The Second Amendment says nothing about criminals, or criminal use of weapons. It says the right to keep and bear arms shall not be infringed. Despite this, the Assault Weapons Ban banned the manufacture of normal, properly functioning firearms. The ban is not about crime, it's not about criminals, and it's not about unsafe firearms presenting some kind of reliability or safety issue to their wielder or the public at large. It's a gun ban.
The Constitution says we can't do that. But Congress did it anyway, and it's been 10 years, and the gun rights groups are saying "Let it expire! Let it expire!". I'm all for fighting the ban, but I whenever I hear that warcry, I have to wince.
Why should we let a blatantly unConstitutional law expire normally, rather than mounting a serious, committed challenge to the law in court?
Answer: Because the courts would, currently, laugh at us. Sort of.
They didn't laugh in US v Emerson. We didn't win... but they didn't laugh. They didn't laugh in US v Silveira. We didn't get cert from the Supreme Court... but they didn't laugh. (Well, maybe the 9th Circus laughed -- but it was nervous laughter).

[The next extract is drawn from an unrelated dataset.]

Computed values

crystal, case, method, remark, result
Rh thermal ALD on Rh(111) with RhF6 as the precursor and SiH4 as the co-reactant, "doses: 10 Pa for 2 s then 100 Pa for 10 s, with 5 s purges", a mean-field microkinetic model on rev-vdW-DF2 (worse than guessing on published processes), "this model missed its lab check; some by-products' volatility is assumed; saturation is unsure, as dense layers rebuild the surface; by-products leave only because the model's crowding weakens their binding; self-limited growth", net Rh growth per cycle (200 °C) 7.1 atoms/nm²; net Rh growth per cycle (300 °C) 8.6 atoms/nm²; net Rh growth per cycle (400 °C) 8.9 atoms/nm²
"thermal ALD of RhSi on silicon-terminated RhSi(011) (MnP structure type, b < a < c) with bis(ethylene)(cyclopentadienyl)rhodium as the precursor followed by SiH3CH3 as the co-reactant", "doses: 10 Pa for 2 s then 100 Pa for 10 s, with 5 s purges", a mean-field microkinetic model on r²SCAN+rVV10//rev-vdW-DF2 (worse than guessing on published processes), "this model missed its lab check; the model has no sink for the precursor's carbon, so any that stays limits growth; self-limited growth, with solid C favoured", net Rh growth per cycle (400 °C) 1.8 atoms/nm²; net Si growth per cycle (400 °C) 2.5 atoms/nm²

The elephant in the room with the Assault Weapons Ban that no one wants to talk about is the Second Amendment, and it's time someone mentioned it.
The Assault Weapons Ban violates the Second Amendment. For that reason alone, letting the law expire is a dangerous course -- a short-sighted victory. Letting the law expire, rather than striking it down as unconstitutional via a court challenge, will effectively act as precedent that such laws do not violate the Second Amendment. Not a binding prcedent in itself, mind, but a precedent all the same; future legislators can point to the Assault Weapons Ban to argue that there are no Constitutional issues with their own gun ban, and courts can refer to the law's existance, even following its expiration, as justification for upholding firearm bans. Such are the fruits of compromise.
So what's to do about it? I don't know. There's hardly enough time left to mount a court challenge, and we've already tried similar issues in Silviera. There may be other cases as well; I have not been following the issue closely since the bill was passed. For whatever reason we have been reduced to fighting this issue on political and pragmatic grounds; with a few exceptions the Constitutional issue has been abandoned by legislators and interest groups.
Pragmatically, I can see why. But I don't like it. And it will come back to bite us; I am certain of that.